• Activity:
According to the Django tutorial, what is the name of the application that will be created to store all the articles in the database?

• Supplied passage:
== Segment start ==
In this tutorial, we are going to see how to configure our Django projects to deal with database native features.

So far we have created our first project ( in the previous article - http://mrbool.com/setup-and-first-application-with-django-web-framework/33520 ) and you must make sure that you are inside your virtual environment to further work on your Django Project. To recall, you can activate your virtual environment by entering the following command in your terminal:

source django/bin/activate

Next, we are going to look at settings in our application. “settings.py” file contains information about the database, timestamps and language code. This file is automatically generated when we create our Django project. We are going to use “sqlite3” database for our Django Web Application as it does not require any external things to be installed and it is very easy to setup.

So open up the file “settings.py” which is located inside django_test/django_test/settings.py. Listing 1 shows the code of the file with all the important things highlighted.

Listing 1. settings.py file inside our Django Project

 # Database 
# https://docs.djanqoproject.com/en/1.8/ref/settinqs/#databases 
 
DATABASES = { 
         'default': { 
                   'ENGINE': 'django.db.backends.sqlite3', 
                   'NAME': os.path.join(BASE_DIR, 'db.sqlite3'), 
         }
}
         
# Internationalization 
# https://docs.djanqoproject.com/en/1.8/topics/i18n/ 
 
LANGUAGE CODE 'en-us' 
 
TIME ZONE 'UTC' 

In the above figure, you can see that our database is “sqlite3” and language code is “en-us” and the time_zone is “UTC”. You can changes time_zone and language_code according to your requirements. Make sure to keep the database section as it is. If you want to use another database which you like, then you can visit the link (https://docs.djangoproject.com/en/1.8/ref/settings/#databases) and read the instructions to set up another database. Django will create a database file for your project with an extension “.db” and this database file will store all of your project data. You can choose any database you want and all databases require different setup procedures. You can refer to the above Django link for different databases.

Database Models

Next, we will learn how to start an application within our project. Our project can contain several applications. Applications are basically python packages and they can be simply considered as Python modules which can be imported into Django to assist our application. We will create an application called “articles” which will store all our articles in the database and display on our website.
== Segment end ==
• Data shown:
== Segment start ==
## SrPbMo2O8 (I-4)
GGA-PBEsol results
energy of formation: -2.3 eV per atom

## CdGe2Br6 (C2/m)
r2SCAN+rVV10+SOC results
energy of formation: -0.9 eV per atom

## NaScPoTe (R-3m)
GGA-PBEsol results
energy of formation: -1.0 eV per atom

## In2PN (P3m1)
GGA-PBEsol results
energy of formation: 0.1 eV per atom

Simulation summary

BLYP gives La5Si3 (I4/mcm) a spin magnetic moment μ_S on the lanthanum atom of 0.00 μB.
[HSE06] Ca2SnCl6 in P-31m: theoretical band gap = 4.47 eV
[HSE06] LiBeP in P4/nmm: theoretical band gap = 1.76 eV
[r²SCAN] Sm2RhGe2 in C2/m (remark: 4f levels left out): theoretical band gap = 0.00 eV
[HSE06] MgAl2Te4 in I-4: theoretical band gap = 3.00 eV
[HSE06] chloroform in Pnma: theoretical band gap = 6.23 eV
[HSE06] La3InO6 in Cmc21: theoretical band gap = 4.28 eV
[G0W0 with spin-orbit coupling] CaLu2Te4 in P2/m: theoretical band gap = 1.47 eV
[HSE06] CuCdAlTe3 in I-42d: theoretical band gap = 1.83 eV
[HSE06] Sb2AsSe2 in C2/m: theoretical band gap = 0.32 eV
[r²SCAN] MgBe2Te3 in Cc: theoretical band gap = 2.47 eV
[r2SCAN+rVV10] ScO(OH) in Pmn21: theoretical band gap = 4.99 eV
[G0W0 with spin-orbit coupling] Ga2GeTe in I-42d: theoretical band gap = 1.01 eV
[HSE06] CaZrGeO5 in P-1: theoretical band gap = 5.63 eV
[HSE06] Ti2Si2O7 in C2/m: theoretical band gap = 3.16 eV
[HSE06] MgZn2O3 in Imm2: theoretical band gap = 3.23 eV [lab value: MgZn2O3 (alloy, P63mc): band gap 3.99 eV (film, optical transmission)]
[G0W0 with spin-orbit coupling] CsTa(PO4)2 in C2/m: theoretical band gap = 6.42 eV
[HSE06] MgGaF5 in C2221: theoretical band gap = 8.34 eV
[r²SCAN] Sr3Cd2Sb4 in C2/m: theoretical band gap = 0.00 eV
[HSE06] cubic germanium telluride in Fm-3m: theoretical band gap = 0.42 eV [lab value: GeTe (distorted rock salt, R3m): band gap 0.6 eV]
[HSE06] Ba2IrO5 in Pnma: theoretical band gap = 1.99 eV
[HSE06] AgCu3Se3 in R-3: theoretical band gap = 0.00 eV
[HSE06] HfZrSeS5 in Pm: theoretical band gap = 1.77 eV
[HSE06] stillwellite-type strontium borophosphate: theoretical band gap = 7.42 eV
[HSE06] SnVO2 in R-3m: theoretical band gap = 0.00 eV
[r2SCAN+U] orthorhombic Ca3Mn2O7 in Cmc21: theoretical band gap = 1.58 eV [lab value: band gap 1.29 eV (polycrystal, 295 K, diffuse reflectance)]
[GW (G0W0@r2SCAN)] Ag2CdSiTe3Se in P1: theoretical band gap = 1.64 eV
[HSE06] PdP2 in C2/c: theoretical band gap = 1.01 eV [lab value: band gap 0.65 eV]
[r2SCANh] Ca2NbO4 in Pbam: theoretical band gap = 1.70 eV
[HSE06] CaPbF6 in Fm-3m: theoretical band gap = 5.99 eV
[HSE06] BaSrSiSe4 in P21/m: theoretical band gap = 3.08 eV
[HSE06] Ba3Fe2O6 in P21/c: theoretical band gap = 4.45 eV
[r2SCAN+rVV10] Ba2S3 in I41md: theoretical band gap = 1.80 eV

crystal  space group  functional  maximum acousto-optical figure of merit n⁶p²/(ρv³) for longitudinal sound waves [10⁻¹⁵ s³/kg]  highest value of the Brillouin figure n⁷p²/(ρv) [10⁻⁹ m² s/kg]  mean refractive index change per unit pressure [10⁻³ per GPa]  maximum stress-optic coefficient [per TPa]
CuInS5Zn3  P1, no. 1  r2SCAN+rVV10  6.81  61.7  -1.78  20.61
orthorhombic holmium aluminate  -  r2SCAN+rVV10  0.11  9.3  0.16  1.78
bismuth tantalate (BiTaO4)  Pnna, no. 52  r2SCAN+rVV10  10.09  445  6.28  10.68
GaAsF6  R-3  r2SCAN+rVV10  24.22  235.9  21.25  24.8
CaO8V2Zr  I-4m2, no. 119  r2SCAN+rVV10  1.82  172  1.89  14.95
Cu2HgS4Si  Pmn21, no. 31  r2SCAN+rVV10  38.67  348  -5.61  44.44
ordered Mg0.4Cd0.2Zn0.4Se  Imm2, no. 44  r2SCAN+rVV10  3.25  20.0  -1.38  22.06
In3GaP4  P-43m  r2SCAN+rVV10  41.17  467  -17.41  23.07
Formula & Symmetry & System & Theory & Remark & Result & experiment \\
\hline
Nb6AgPd3 & Amm2 & - & WC & - & D(E) averaged from about 0.2 eV below to about 0.2 eV above EF 0.790 states/eV per atom & - \\
PtTbC2 & Amm2 & under uniaxial strain of +1% in the [100] direction & HSE & - & D(E) averaged from about 0.2 eV below to about 0.2 eV above EF 0.196 states/eV per atom; spin polarization around the Fermi energy 17.53 %; largest local magnetic moment (spin contribution) 6.032 μ_B & - \\
RuLuBa2O6 & P4/mmm & lattice parameters set to Sr2LuRuO6 values & vdW-DF2 & - & D(E) averaged from about 0.2 eV below to about 0.2 eV above EF 0.385 states/eV per atom; largest local magnetic moment (spin contribution) 1.622 μ_B & unstrained RuLuBa2O6 (Fm-3m): ordered moment 2.06 μB (powder, for Ru, neutron diffraction) \\
Ga2NiCo4Rh & R-3m & - & r²SCAN & - & D(E) averaged from about 0.2 eV below to about 0.2 eV above EF 0.526 states/eV per atom; spin polarization around the Fermi energy -35.01 %; largest local magnetic moment (spin contribution) 1.644 μ_B & - \\
AlPtLaGe & Cmcm & under uniaxial strain of +1% in the [010] direction & TM & - & D(E) averaged from about 0.2 eV below to about 0.2 eV above EF 0.611 states/eV per atom & - \\
Ni3Cr & Pmmm & biaxial ε∥ = +1.5%, (001) plane & optB86b-vdW & doubtful: the cells may be in different spin or electronic states, so their differences needn't come from the stated change & D(E) averaged from about 0.2 eV below to about 0.2 eV above EF 1.322 states/eV per atom & - \\
Lu3LaAs4 & Cmmm & - & AM05 & - & D(E) averaged from about 0.2 eV below to about 0.2 eV above EF 0.119 states/eV per atom & - \\
Nb2Hf2B3 & C2/m & biaxial ε∥ = -1%, (001) plane & r²SCAN & - & D(E) averaged from about 0.2 eV below to about 0.2 eV above EF 0.404 states/eV per atom; strain energy per atom 3.250 meV atom⁻¹; average in-plane stress (tensile positive) -3.456 GPa & - \\
In3NiMn2 & P4/mmm & - & LAK & - & D(E) averaged from about 0.2 eV below to about 0.2 eV above EF 0.537 states/eV per atom; spin polarization around the Fermi energy -45.54 %; largest local magnetic moment (spin contribution) 3.862 μ_B & - \\
Ti5Ru3Ga2 & P3m1 & - & GGA-PBEsol & - & D(E) averaged from about 0.2 eV below to about 0.2 eV above EF 0.865 states/eV per atom & - \\
ZnAu2Ba2 & C2/m & - & r²SCAN+SOC & - & D(E) averaged from about 0.2 eV below to about 0.2 eV above EF 0.645 states/eV per atom & - \\
Cu2NiCo & P-6m2 & - & r²SCAN & - & D(E) averaged from about 0.2 eV below to about 0.2 eV above EF 0.601 states/eV per atom; spin polarization around the Fermi energy -20.96 %; largest local magnetic moment (spin contribution) 1.864 μ_B & - \\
== Segment end ==
• Your response:
It is called “articles”.